Document extract:
It’s natural to worry about such things. But consider the alternative. A mountain of scholarly literature has shown that the intuitive way we now judge professional potential is rife with snap judgments and hidden biases, rooted in our upbringing or in deep neurological connections that doubtless served us well on the savanna but would seem to have less bearing on the world of work.

What really distinguishes CEOs from the rest of us, for instance? In 2010, three professors at Duke’s Fuqua School of Business asked roughly 2,000 people to look at a long series of photos. Some showed CEOs and some showed nonexecutives, and the participants didn’t know who was who. The participants were asked to rate the subjects according to how “competent” they looked. Among the study’s findings: CEOs look significantly more competent than non-CEOs; CEOs of large companies look significantly more competent than CEOs of small companies; and, all else being equal, the more competent a CEO looked, the fatter the paycheck he or she received in real life. And yet the authors found no relationship whatsoever between how competent a CEO looked and the financial performance of his or her company.

Examples of bias abound. Tall men get hired and promoted more frequently than short men, and make more money. Beautiful women get preferential treatment, too—unless their breasts are too large. According to a national survey by the Employment Law Alliance a few years ago, most American workers don’t believe attractive people in their firms are hired or promoted more frequently than unattractive people, but the evidence shows that they are, overwhelmingly so. Older workers, for their part, are thought to be more resistant to change and generally less competent than younger workers, even though plenty of research indicates that’s just not so. Workers who are too young or, more specifically, are part of the Millennial generation are tarred as entitled and unable to think outside the box.

Work task A:
List the three findings that follow the words "Among the study's findings" in the text on workplace bias.
Work task B:
According to the text on workplace bias, which organization conducted the national survey about attractive people being hired or promoted?

Extracted entries:
DFT results

At the r²SCAN+rVV10 level, the AuGeTe(100) surface in P2_13 shows a surface energy of 0.53 J m-2.
According to DFT (r2SCAN), the Ca16CrO32Si7(111) surface in P1 has a surface energy of 0.95 J m-2.
At the r²SCAN+U+rVV10 level, the Nb2NiO6(100) surface in P4_2/mnm shows a surface energy of 1.34 J m-2.
According to DFT-PBEsol, the (21-30) surface plane of kotulskite (PdTe) in P6_3/mmc has a surface energy of 0.63 J m-2.
At the DFT (r2SCAN) level, the BiO4Te(11-1) surface in Cc (remark: may be polar) shows a surface energy of 0.75 J m-2.
At the DFT-PBEsol level, the (111) surface of HoIn in Pm-3m shows a surface energy of 1.18 J m-2.
At the r²SCAN+rVV10 level, the STi(11-20) surface in P-6m2 shows a surface energy of 2.05 J m-2.
According to DFT (r2SCAN), the (10-11) surface of Nb5W3 in R-3m has a surface energy of 3.04 J m-2.
According to DFT (r2SCAN), the FeMn3(101) surface in P1 has a surface energy of 1.86 J m-2.
At the DFT (r2SCAN) level, the (100) surface of MnGa2 in P4/mmm shows a surface energy of 1.17 J m-2.
At the DFT (r2SCAN) level, the CrCs12F28Ir3(110) surface in Immm (remark: perhaps lowered by a distortion) shows a surface energy of 0.25 J m-2.
At the r²SCAN+rVV10 level, the Au7Hg(111) surface in Fm-3m shows a surface energy of 1.08 J m-2.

Solution A:
- CEOs look significantly more competent than non-CEOs.
- CEOs of large companies look significantly more competent than CEOs of small companies.
- All else being equal, the more competent a CEO looked, the fatter the paycheck he or she received in real life.

Solution B:
The Employment Law Alliance.